- From: Cameron McCormack <cam@mcc.id.au>
- Date: Sat, 07 Jan 2012 15:35:05 +1100
- To: Allen Wirfs-Brock <allen@wirfs-brock.com>
- CC: Boris Zbarsky <bzbarsky@MIT.EDU>, Ojan Vafai <ojan@chromium.org>, Travis Leithead <travis.leithead@microsoft.com>, "public-script-coord@w3.org" <public-script-coord@w3.org>, Ian Hickson <ian@hixie.ch>, Jeff Walden <jwalden@MIT.EDU>
Allen Wirfs-Brock: > I assume by "barewood" you mean an unqualified global reference to > foo. Such a reference calls HasBinding on the global environment > record. This is defined to be equivalent to calling the > [[HasProperty]] internal method of the global object. Note that > [[HasProperty]] for normal objects essentially tests the result of > [[GetProperty]] for undefined. window.foo does a [[Get]] on the > global object. The normal definition of [[Get]] also uses > [[GetProperty]]. So both window.foo and bareword foo both use > [[GetProperty]] in essentially the same way.

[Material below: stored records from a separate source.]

Calculated properties

MnGa2O4 (C2/m), (010) surface plane, t_film = 6.0 Å | DFT (PBEsol) (remark: not the ground state) | net magnetic moment μ 0.7 Bohr magnetons per atom
monoclinic wolframite ScNbO4, substitutional Au on the Sc site (Au_Sc), 1 out of 4 | SOGGA | total magnetic moment per cell 1.999 μ_B | largest atomic spin magnetic moment 0.844 μ_B
Sr2AgAl (P21/m), (010) surface plane, t_film = 11.6 Å | HSE06 hybrid DFT | DOS within ~0.2 eV of E_F 0.487 states/eV per atom
Li4Mg4BiAs3 (P-43m) | PBEsol+D3 | volume 20 Å3/atom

First-principles data

AgCu3 in Imma | optPBE-vdW | D(E) averaged from about 0.2 eV below to about 0.2 eV above E_F: 0.278 states/eV per atom
(1 0 0)-oriented In2Ga2S5Se surface in C2, 18.6 Å thick | sX-LDA (remark: doubtful: the cells may differ in a second way, such as a distortion that only some of them made, so their differences needn't come from the stated change) | EA: 5.19 eV
(10-10)-oriented Fe3In surface in P63/mmc, 9.3 Å thick | WC (remark: doubtful: it includes the strain energy of another functional's geometry) | surface energy γ: 1.89 J/m2
chalcopyrite CuAlSe2 in I-42d | DFT-r2SCAN | unit-cell edge length a: 5.594 Å | c lattice constant: 11.04 Å; vs measured: a = 5.6, c = 10.91 Å (chalcopyrite)
ScRhAs in P-62m | DFT-PBEsol | bulk modulus B_0: 163 GPa
(1 0 0)-oriented BaLaNO surface in Pca21, 11.1 Å thick | optB88-vdW (remark: doubtful: it includes the strain energy of another functional's geometry) | surface energy γ: 0.86 J/m2
(0 0 1)-oriented tetragonal CsReO4 surface in I41/amd, 14.7 Å thick | DFT-r2SCAN | surface energy γ: 0.15 J/m2
(11-20)-oriented MgTiN2 surface in R-3m, 4.5 Å thick | DFT (LDA) | WF: 4.25 eV
(0001)-oriented Sc4Ir2Rh surface in R-3m, 7.3 Å thick | r²SCAN+D3(BJ)-ATM+SOC | WF: 2.77 eV
Ca2YGa6 in P6/mmm | DFT-PBEsol | formation energy per atom: -0.55 eV/atom
ScMnS2 in P4/mmm | DFT-HSE06 (remark: doubtful: it includes the strain energy of another functional's geometry) | mixing enthalpy with respect to Fm-3m ScS and Fm-3m MnS: 17.83 meV per atom
(1 1 0)-oriented Ni2CuSb surface in Fm-3m, 6.3 Å thick | BLYP | D(E) averaged from about 0.2 eV below to about 0.2 eV above E_F: 0.779 states/eV per atom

Crystal  Symmetry  Method  Result
O6RhSrTe  P-31c, #163  HSE06  calculated lowest direct bandgap 1.89 eV
FeIO2Sr  C2/m, #12  r2SCAN+U  E_hull 38 meV atom⁻¹; crystallographic density D_x 4.30 g/cm^3; formation energy with SOC -2.060 eV/atom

Computed values

When Sc4SbTeSeS (P2/m) is calculated with BEEF-vdW, the density of states within about 0.2 eV of the Fermi energy is 0.527 states/eV per atom.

At the r2SCAN meta-GGA level, Nb4GaGeC2 (No. 187) shows a shear modulus of 99 GPa and a tensile modulus of 255 GPa.

According to r2SCAN meta-GGA, TcAl4 (No. 8) has a formation energy per atom of -0.40 eV per atom.

At the r2SCAN+rVV10 level, PdPtTe3 (No. 166) shows a formation energy per atom of -0.39 eV per atom.

At the GW (G₀W₀@r2SCAN) level, Lu2O2(O2) (No. 12) (start: r²SCAN) shows a theoretical band gap of 6.43 eV.

At the HSE06+D3 level, GaSe2 (No. 2) shows a magnetization M of 0.00 Bohr magnetons per atom.

According to r2SCAN meta-GGA, ScNi5 (No. 191) has a highest magnetic moment on any atom of 0.52 μB, a volume magnetization μ0M of 0.30 T, a Fermi-level spin polarization magnitude of 51 % and an energy gain of the FM state over the most stable alternative spin configuration of 24 meV per magnetic atom.

According to r2SCAN+rVV10, the (100) surface of osarsite (OsAsS) (P21/c) has a specific surface energy of 1.79 J m⁻².

At the r2SCAN meta-GGA level, ZrNiSi (No. 62) shows a mass per unit volume of 6.63 g/cm^3, a signed distance to the hull of all other phases (positive above) of -36 meV/atom, a cohesive energy per atom of 5.94 eV per atom and a DOS at the Fermi level of 0.16 per eV per atom.

At the r2SCAN meta-GGA level, MnFe53 (No. 155) (remark: the magnetic order is undecided) shows a highest magnetic moment on any atom of 3.74 μB, a volume magnetization μ0M of 2.65 T, a Fermi-level spin polarization magnitude of 65 % and an energy gain of the FM state over the most stable alternative spin configuration of 2 meV per magnetic atom.

According to r2SCAN+DMFT at 600 K, hausmannite (Mn3O4) (double counting: following, kelvin: 600) has a magnetic-ion contribution to the states at the poorer edge of the DMFT gap (0 if there is no gap or a wide band sets it) of 72 %.

According to HSE06 hybrid DFT, CsAg2AuTe2 (No. 12) has a theoretical band gap of 1.08 eV.

According to HSE06 hybrid DFT, Ba17GaCr12S36 (No. 1) has a mass per unit volume of 4.44 g/cm^3 and a signed distance to the hull of all other phases (positive above) of 70 meV/atom.

At the DFT (PBEsol) level, Y3TaN4 (No. 65) shows a bulk modulus B0 of 213 GPa.

According to r2SCAN+U, the (011) surface of MnV2O5 (No. 63) has a specific surface energy of 0.75 J m⁻².

At the r2SCAN, Reuss's bound at 300 K level, In2TiO5 (No. 62) shows a r2SCAN Reuss-averaged bulk modulus at 300 K of 173.8 GPa.

According to r2SCAN meta-GGA, Ba8Zn7Tc(CO3)8F16 (No. 6) has a mass per unit volume of 5.02 g/cm^3, a signed distance to the hull of all other phases (positive above) of 47 meV/atom and a cohesive energy per atom of 5.26 eV per atom.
| Crystal | Space group | Case | Method | Remark | Result |
|---|---|---|---|---|---|
| rhombohedral B17N15 | R3m | (11-23)-oriented surface | r2SCAN meta-GGA | - | E_surf 1.85 J/m² |
| trigonal dititanium carbide | R-3m | - | r2SCAN meta-GGA | - | magnetization M 0.00 μB/atom |
| orthorhombic Ir2SiO6 | Cmmm | - | HSE06 hybrid DFT | - | average volume per atom 9.7 Å3/atom |
| tetragonal lanthanum platinum boride La7Pt20B8 | I4/mmm | - | r2SCAN meta-GGA | - | bulk elastic modulus 159 GPa |
| hexagonal Co-Ru compound CoRu3 | P6_3/mmc | (10-11)-oriented surface | r2SCAN meta-GGA | - | E_surf 2.97 J/m² |
| monoclinic sodium tantalum nitride Na5Ta12N20 | C2/m | (51-3)-oriented surface | r2SCAN meta-GGA | - | E_vac − EF 3.03 eV |
| CaFeO4 | I41/a | - | r²SCAN+U | - | magnetization M 0.00 μB/atom |
| HgZnGa3As3Se2 | Cm | - | r2SCAN meta-GGA | - | elastic shear modulus 34 GPa; E 87 GPa |
| orthorhombic Sc-Ni-Ga compound Sc2NiGa2 | Amm2 | (001)-oriented surface, spin-unpolarized | r2SCAN meta-GGA | - | E_surf 1.27 J/m² |
| orthorhombic hafnium tantalum silicide HfTaSi | Pnma | (112)-oriented surface | r2SCAN meta-GGA | - | E_vac − EF 4.10 eV |
| ZnGa14GeN16 | P-42m | - | r²SCANh | - | magnetization M 0.00 μB/atom |
| trigonal In2Al2Si11C11O6 | P3m1 | - | HSE06 hybrid DFT | - | calculated electronic band gap 2.53 eV |
| cubic La2C3 (lanthanum sesquicarbide) | I-43d | (211)-oriented surface | PET-MAD, on structures that it relaxed and DFT didn't | on the La side of (211), next to C and La | energy barrier for N2(ads) dissociation from a machine learning force field (MLFF), with structures optimised by the same model 0.65 eV; E_ads(dissociated N2, adjacent fragments, MLIP//MLIP) -3.01 eV |
| monoclinic Pt-In-Sn compound Pt3InSn5 | C2/c | (11-2)-oriented surface | r2SCAN meta-GGA | - | E_surf 0.62 J/m² |
| hexagonal InHf2GeTe2 | P6_3/mmc | - | r²SCAN+rVV10 | - | magnetization M 0.00 μB/atom |
| Li16Zn8Al16Se37S2 | P1 | - | HSE06 hybrid DFT | - | calculated E_gap with SO coupling 3.17 eV |
| tetragonal lithium calcium zinc nitride LiCa2ZnN | P4/mmm | - | r2SCAN meta-GGA | - | ρ_calc 2.81 g cm⁻³; energy above the convex hull of competing phases 179 meV atom⁻¹; cohesive energy (E_coh) 2.84 eV per atom; DOS at EF 0.31 per eV per atom |
| trigonal CeIn5(BO3)6 | P-3 | - | r2SCAN meta-GGA | - | ρ_calc 5.38 g cm⁻³; energy above the convex hull of competing phases 7 meV atom⁻¹; cohesive energy (E_coh) 5.92 eV per atom |
| monoclinic calcium magnesium fluoride Ca3Mg5F16 | C2/c | - | r²SCAN+rVV10 | - | calculated electronic band gap 7.37 eV |
| triclinic Zn8GaGe7N16 | P1 | point defect V_{N} (q = 0), N-rich | r2SCAN meta-GGA | - | defect formation energy 0.28 eV |
| In4Ga3O9(AsO4) | R-3 | - | r²SCAN, for its lowest face | - | E_surf 0.11 J/m²; surface ionization energy 9.75 eV |
| orthorhombic yttrium scandium titanium germanide Y2ScTiGe2 | Cmcm | - | r2SCAN meta-GGA | - | elastic shear modulus 55 GPa; E 134 GPa |
| tetragonal tantalum sulfide Ta3S | P4/nmm | - | r²SCAN+D4 | - | E_f -0.53 eV per atom |
| tetragonal Y2V2Si3O12 | I4_1/acd | - | r²SCAN+U+rVV10 | - | average volume per atom 11.2 Å3/atom |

DFT results

SnHgCu₂SSe₃ (Amm2)
functional: vdW-DF2
DOS within ~0.4 eV of E_F: 0.518 states/eV per atom
energy difference ΔE with respect to the Cm ordered configuration: 38.53 meV per atom

Ti₆ZrC₂N₅ (Cm), uniaxial strain ε = -1% along [010]
functional: DFT-LDA
DOS within ~0.4 eV of E_F: 0.341 states/eV per atom

Cr3Mo3Si2 (R-3), +2% uniaxial strain along [1-100]
functional: GGA-PBEsol
DOS within ~0.4 eV of E_F: 0.629 states/eV per atom
strain energy: 5.340 meV per atom
tension-positive uniaxial stress: 6.600 GPa

ZrUCsTe₅ (Pmma), shear strain of +1.5% between the [001] and [010] directions
functional: PBEsol+D3(BJ)-ATM
DOS within ~0.4 eV of E_F: 0.884 states/eV per atom
DOS spin polarization near E_F: 69.16 %
maximum atom-resolved spin moment: 1.784 μ_B

Cr₄V₂C₃N₃ (P3m1)
functional: GGA-PBEsol
DOS within ~0.4 eV of E_F: 0.397 states/eV per atom
Voigt–Reuss–Hill shear modulus: 252.3 GPa
modulus of elasticity (Hill average): 615.0 GPa
elastic constant C11: 639.3 GPa
elastic constant C12: 211.3 GPa
elastic constant C13: 178.7 GPa

Ti5Al11 (P4mm), +3.6% uniaxial strain along [110], other dimensions held
functional: BEEF-vdW
DOS within ~0.4 eV of E_F: 0.506 states/eV per atom
strain energy: 12.75 meV per atom
tension-positive uniaxial stress: 7.072 GPa

LuGeTe₄ (Cmc2₁), 1.5 GPa
functional: rev-vdW-DF2
DOS within ~0.4 eV of E_F: 0.423 states/eV per atom

PdPtCo₃ (R3m), ferromagnetic (11-20) planes stacked antiferromagnetically
functional: r²SCAN+rVV10
DOS within ~0.4 eV of E_F: 0.953 states/eV per atom
maximum atom-resolved spin moment: 2.011 μ_B

Mn₂NbZr (I4₁/amd), ferromagnetic (110) planes stacked antiferromagnetically
functional: r²SCAN
DOS within ~0.4 eV of E_F: 0.814 states/eV per atom
maximum atom-resolved spin moment: 0.000 μ_B

Sn₂MoHfSe₈ (C2/m), biaxially strained by -2.25% in the (010) plane
functional: r²SCAN-L
DOS within ~0.4 eV of E_F: 0.497 states/eV per atom
maximum atom-resolved spin moment: 0.020 μ_B

MoTiW₂Te₈ (P3m1), uniaxial strain ε = +1.6% along [1-100]
functional: mBEEF
DOS within ~0.4 eV of E_F: 0.243 states/eV per atom

Sn₃Sb₂Se₆ (P-31m)
functional: rMGGAC
remark: doubtful: the run may have ended in a false, metastable or unconverged electronic or spin state
DOS within ~0.4 eV of E_F: 0.128 states/eV per atom

BaTa4O6 (P4/mmm)
functional: DFT-LDA
DOS within ~0.4 eV of E_F: 0.215 states/eV per atom

Hf4NbCrN6 (Amm2)
functional: r²SCAN
DOS within ~0.4 eV of E_F: 0.291 states/eV per atom
Voigt–Reuss–Hill shear modulus: 140.7 GPa
modulus of elasticity (Hill average): 356.6 GPa
ν_VRH: 0.267
polycrystalline longitudinal sound velocity: 6.184 km s⁻¹
transverse elastic wave velocity in the polycrystal: 3.485 km s⁻¹

VFe4AlSi2 (R3m), -2.4% uniaxial strain along [0001]
functional: GGA-PBEsol
DOS within ~0.4 eV of E_F: 0.504 states/eV per atom
strain energy: 7.702 meV per atom
tension-positive uniaxial stress: -9.843 GPa

AuUSb₂ (P4/nmm), biaxially strained by +3% in the (001) plane
functional: rVV10
DOS within ~0.4 eV of E_F: 1.377 states/eV per atom
maximum atom-resolved spin moment: 2.283 μ_B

Q: What does WC give for CuBS2 in I-42d (+1.5% biaxial strain in the (100) plane)?
A: The volume is 14.1 Å³ per atom.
Computed values

Task: estimate the PBEsol result for Co9 Ti1 V1 W1 in R3m, no. 160.
Answer: cell volume per atom 10.8 Å^3/atom

Q: What does PBEsol give for SrGeF in R-3m?
A: The cell volume per atom is 20.5 Å^3/atom.

Task: estimate the PET-OMat-S (machine-learned potential) result for CsRhS2 in R-3m.
Answer: cell volume per atom 22.8 Å^3/atom

Q: What does LDA give for AlB2-type tantalum diboride?
A: The cell volume per atom is 8.9 Å^3/atom.
When it is measured, the volume is 8.98 Å³/atom (diffraction).

Q: What does r²SCAN give for Ta2IrGe2 in P4/mbm?
A: The cell volume per atom is 16.0 Å^3/atom.

Task: estimate the LDA result for Cd1 I2 O2 Pb2 in C2/m, no. 12.
Answer: cell volume per atom 24.0 Å^3/atom

Task: estimate the LDA result for O6 Sc3 Y1 in R$\bar{3}$, no. 148.
Answer: cell volume per atom 12.5 Å^3/atom

Q: What does r²SCAN give for Rb2BaCd2S4 in C2/m?
A: The cell volume per atom is 31.0 Å^3/atom.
DFT results

Calculations on Ge2SnS2Te (P3m1) with PET-MAD-S 1.6 (machine-learned potential) yield an average volume per atom of 25.2 Å³ per atom.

Calculated properties

According to B2GP-PLYP-D3(BJ)//ωB97X-D3(BJ), the FeO + O⁻ channel of DEA to gaseous FeO₂ (remark: not checked against measurements; a ground state's spin is unsure) has a thermodynamic threshold energy at 0 K of 2.89 eV.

formula	system	functional	remark	shortest bond length C-C [Å]	longest bond length C-C [Å]	bond length C-Ru [Å]	height above the adsorbate-free surface's top heavy atom [Å]
dried a-SiO2 slab with a free OH coverage of 1.4 nm⁻² and strained Si exposed at the surface	C atom (bonded to 3 C and Ru; one of 3 alike) of intact adsorbed (2,4-dimethylpentadienyl)(ethylcyclopentadienyl)ruthenium, coverage 0.69 per nm²	r2SCAN+rVV10	one small patch, and a learned potential made the glass; the surface is metastable, as it has a lower form	1.42	1.50	2.24	4.1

First-principles data

[r2SCAN meta-GGA] tetragonal Ca₂Ir₃PdSn₄ (P4̄m2, no. 115): perceptual lightness L* = 79, a* value = 2, b* = 9, CIELAB chroma = 9
[r2SCAN meta-GGA] trigonal CaAgCuF₆ (P3̄1c, no. 163): conduction-band effective mass = 3.60 m0
[r2SCAN+rVV10] Cs2NaAs7 (P21/c): average net Bader charge per Cs atom = 0.77 e, average net Bader charge per Na atom = 0.83 e, average net Bader charge per As atom = -0.34 e
[r2SCAN meta-GGA] orthorhombic Y₂Rh₂CuSi₃ (Amm2, no. 38): energy width ΔE of the hyperbolic window = 0.00 eV, mean imaginary dielectric constant ε₂ due to interband transitions at wavelengths of 800 to 2500 nm = 28
[r2SCAN+U] triclinic MgMnP₂O₇ (P1̄, no. 2): 3d-projected electron count per Mn site in the occupied bands = 5.1, centre of gravity of the occupied Mn 3d states with respect to the top of the valence band = -2.28 eV, 3p-projected electron count per P site in the occupied bands = 1.1, centre of gravity of the occupied P 3p states with respect to the top of the valence band = -6.55 eV, 2p-projected electron count per O site in the occupied bands = 5.1, centre of gravity of the occupied O 2p states with respect to the top of the valence band = -4.23 eV
[r2SCAN meta-GGA] orthorhombic Mo₂O₃(PO₄)₂ (Pnma, no. 62): mean atomic volume = 13.4 Å³ per atom; vs experiment: volume = 13.79 Å³/atom (diffraction)
[r2SCAN+rVV10] monoclinic AgOCN (P2₁/m, no. 11): Ag-site Vzz = -19.6 ×10²¹ V/m², (Vxx − Vyy)/Vzz at the Ag site = 0.21, C-site Vzz = -3.32 ×10²¹ V/m², (Vxx − Vyy)/Vzz at the C site = 0.32, O-site Vzz = 8.71 ×10²¹ V/m², (Vxx − Vyy)/Vzz at the O site = 0.26
[HSE06 hybrid DFT] monoclinic NaNpWO₄(SO₄) (C2, no. 5): calculated bandgap = 3.12 eV
[r2SCAN+U] BiCo(PO4)2 (P-3m1): mh (∥ ab) = 3.4 m0, m*h,∥c = 4.0 m0
[r2SCAN meta-GGA] tetrahedrite Cu₁₂Sb₄S₁₃: interband contribution to ε2 at 3 eV = 9.5, interband contribution to ε2 at 5 eV = 4.9
[r2SCAN meta-GGA] CaFeRuSi2 (I-4m2): interband contribution to ε2 at 0.5 eV = 20, interband contribution to ε2 at 0.75 eV = 22, interband contribution to ε2 at 1 eV = 20, interband contribution to ε2 at 1.25 eV = 25, interband contribution to ε2 at 1.5 eV = 21, interband contribution to ε2 at 2 eV = 19
[r2SCAN meta-GGA] orthorhombic LaNi₆Zn₆ (Immm, no. 71): interband contribution to ε2 at 0.5 eV = 97, interband contribution to ε2 at 0.75 eV = 60, interband contribution to ε2 at 1 eV = 49, interband contribution to ε2 at 1.25 eV = 36, interband contribution to ε2 at 1.5 eV = 29, interband contribution to ε2 at 2 eV = 18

ZrSiC$_{2}$ (P6$_{3}$mc, no. 186) | SevenNet-0 (machine-learned potential) | heat of formation -0.11 eV per atom
TaNbO$_{5}$ (Pmn2$_{1}$, no. 31) | r2SCAN+D3(BJ) (remark: doubtful: it includes the strain energy of another functional's geometry) | heat of formation -2.97 eV per atom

Simulation summary

crystal; system; method; result
W substituting for one Si atom at a depth of 4.9 Å in Ni/Si-terminated NiSi(111); lattice parameters b < a < c; rev-vdW-DF2; "perpendicular height of tungsten measured from the outermost atoms of the clean surface -4.53 Å; W displacement from the ideal lattice site 0.46 Å; shortest W–Ni distance 2.44 Å; shortest W–Si distance 2.63 Å; AIM atomic charge q_W 0.70 e; Δr_max (host atoms) 0.58 Å"
substitutional W at the Ta site 0.8 Å below the Si-terminated TaSi2(10-12) surface; -; rev-vdW-DF2; "perpendicular height of tungsten measured from the outermost atoms of the clean surface -0.90 Å; W displacement from the ideal lattice site 0.12 Å; shortest W–Si distance 2.49 Å; AIM atomic charge q_W 0.12 e; Δr_max (host atoms) 0.10 Å"
W substituting for one Si atom at a depth of 4.5 Å in Si-terminated CoSi2(111); -; rev-vdW-DF2; "perpendicular height of tungsten measured from the outermost atoms of the clean surface -4.49 Å; W displacement from the ideal lattice site 0.05 Å; shortest W–Co distance 2.33 Å; shortest W–Si distance 2.69 Å; AIM atomic charge q_W 0.73 e; Δr_max (host atoms) 0.15 Å"
W in place of one Ir atom 2.2 Å below the stepped Ir(211) surface; -; rev-vdW-DF2; "perpendicular height of tungsten measured from the outermost atoms of the clean surface -2.17 Å; W displacement from the ideal lattice site 0.08 Å; shortest W–Ir distance 2.58 Å; AIM atomic charge q_W 1.25 e; Δr_max (host atoms) 0.04 Å"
Simulation summary

[r2SCAN] Sc2Si in No. 189, with the lattice vectors of Ti2Si: density of states within about 0.2 eV of the Fermi level = 1.025 states/eV per atom
[LDA] ZrNi2Si2 in No. 139, -1.2% (001) biaxial strain: density of states within about 0.2 eV of the Fermi level = 0.607 states/eV per atom, energy relative to the unstrained cell = 3.057 meV/atom, mean in-plane stress, positive in tension = -3.101 GPa
[PBEsol] TiCrNiAl in F-43m, +2.4% uniaxial strain along [001] (remark: without LO-TO splitting): highest zone-center phonon = 334 cm⁻¹
[r²SCAN+D3(BJ)] BiTeI (bismuth tellurium iodide) in No. 12: density = 6.833 g/cm³, mean distance to the nearest neighbour = 3.053 Å, lattice constant a = 13.98 Å, lattice constant b = 4.306 Å, lattice constant c = 9.429 Å, β of the conventional cell = 127.4 °; vs lab value: BiTeI (P3m1): density 6.91 g/cm³ (experimental density)
[SevenNet-l3i5 (machine-learned potential)] NbZn2Ga in No. 123: lowest optical phonon at the zone centre (negative if imaginary) = 118.8 cm⁻¹
[PBEsol] Li2TlAsS4 in I-42m: electron effective mass = 1.44 electron masses
[PBEsol] InSn in No. 221: density of states within about 0.2 eV of the Fermi level = 0.535 states/eV per atom, mean Fermi velocity = 13.00 10⁵ m/s, elastic constant C11 = 39.47 GPa, elastic constant C12 = 54.18 GPa, elastic constant C44 = 10.77 GPa
[PBEsol+DMFT] BiRhCl6 in No. 5: largest lasting moment of a d shell in the paramagnet = 0.033 μB, largest instantaneous moment of a d shell = 1.087 μB
[GLLB-SC] InAlPAs in No. 160, +1% (0001) biaxial strain: calculated smallest direct gap = 2.152 eV
[PBEsol] LaAuGa2Al4 in No. 123: density of states within about 0.2 eV of the Fermi level = 0.244 states/eV per atom, shear modulus (Hill average) = 42.28 GPa, Young's modulus (Hill average) = 109.7 GPa, elastic constant C11 = 122.1 GPa, elastic constant C12 = 69.23 GPa, elastic constant C13 = 71.05 GPa
[HSE06] Sr2CaMg3 in No. 123 (remark: doubtful: it includes the strain energy of another functional's geometry): formation energy = -0.1 eV per atom
[r2SCAN] B20 cobalt monosilicide in No. 198, uniaxial strain ∥ [110]: -2.4%: lowest optical phonon at the zone centre (negative if imaginary) = 209.4 cm⁻¹
[PBEsol] K2Pd3Te4 in Fmmm: elastic Debye temperature = 120.8 K
[MACE-MPA-0 (machine-learned potential)] ordered Ta0.5Nb0.5Mo4 in No. 65, +2% biaxial (001) strain at constant perpendicular cell length (remark: without LO-TO splitting): highest zone-center phonon = 228 cm⁻¹
[r2SCAN] BaTiAs2O8 in No. 12: formation energy = -2.3 eV per atom
[BEEF-vdW] Ti2Nb2SeS in Imma, +2.25% shear strain between [010] and [001]: calculated band gap = 0.0 eV
[HSE06] Zn7S2Se2Te3 in No. 160: formation energy = -0.7 eV per atom
[PBEsol] MgSc2Co2 in No. 71, pressure: 1.5 GPa: density of states within about 0.2 eV of the Fermi level = 0.683 states/eV per atom
[r²SCAN+SOC] TaSb2 (tantalum diantimonide) in No. 71: density of states within about 0.2 eV of the Fermi level = 0.764 states/eV per atom
[PBEsol] MgHg6Te7 in No. 160: elastic constant C44 = 11.59 GPa, Poisson's ratio (Hill average) = 0.352, longitudinal speed of sound in a polycrystal = 2.837 km/s, transverse speed of sound in a polycrystal = 1.357 km/s, elastic Debye temperature = 139.8 K
[HSE06] AgAuCd2Ga2Te6 in P1: energy of mixing from AgCdGaTe3 and AuCdGaTe3 in the Cm structure = -0.761 meV/atom
[PBEsol] CaMgTl2BrCl5 in No. 1, pressure: 3 GPa (remark: without LO-TO splitting): highest zone-center phonon = 336 cm⁻¹
[PET-OMAD-S (machine-learned potential)] half-Heusler titanium cobalt antimonide in No. 216, uniaxial strain ∥ [110]: -2%: volume = 16 Å³ per atom
[r2SCAN] Ca2SrCl6 in No. 189: electron effective mass = 0.75 electron masses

According to PBEsol, the band of the umbrella of CH3 bonded to C (one mode per cell) at the reacting site after the step N-H* + Si(nPr)Cl3 → N-Si(nPr)Cl2* + HCl on β-Si3N4(0001) with 6.0 NH2 and 6.0 NH per nm² (1.5 nm² cell) (remark: such values missed their lab check in r2SCAN+rVV10; the product may have lower forms) has a harmonic wavenumber of 1334 1/cm.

Compound; Symmetry; System; Theory; Remark; Configurational energy relative to the ordered Cm structure containing 71% unlike pairs [meV atom⁻¹]
InHgAgTe3; #8; Cm order with 57% unlike pairs; r2SCAN; -; 11.62
GaCuBeSe3; #8; Cm order with 57% unlike pairs; optB86b-vdW; doubtful: it includes the strain energy of another functional's geometry; 30.85
GaZnCuSe3; #9; -; HSE06; doubtful: it includes the strain energy of another functional's geometry; -1.884
CuGeSiP3; #9; -; HSE06; doubtful: it includes the strain energy of another functional's geometry; -4.588
AlAgMgSe3; #8; Cm order with 57% unlike pairs; HSE06; -; 67.36
AlZnAgSe3; #9; -; GAM; doubtful: it includes the strain energy of another functional's geometry; -3.092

I don't see why there > would be any difference in their behaviors. If you're using the normal definition of [[Get]]. In my response to Boris I was supposing that we would require a custom [[Get]] that returns the named property value, despite [[GetProperty]] returning undefined for it, and pointing out that that isn't sufficient to allow unqualified references to the named properties to resolve.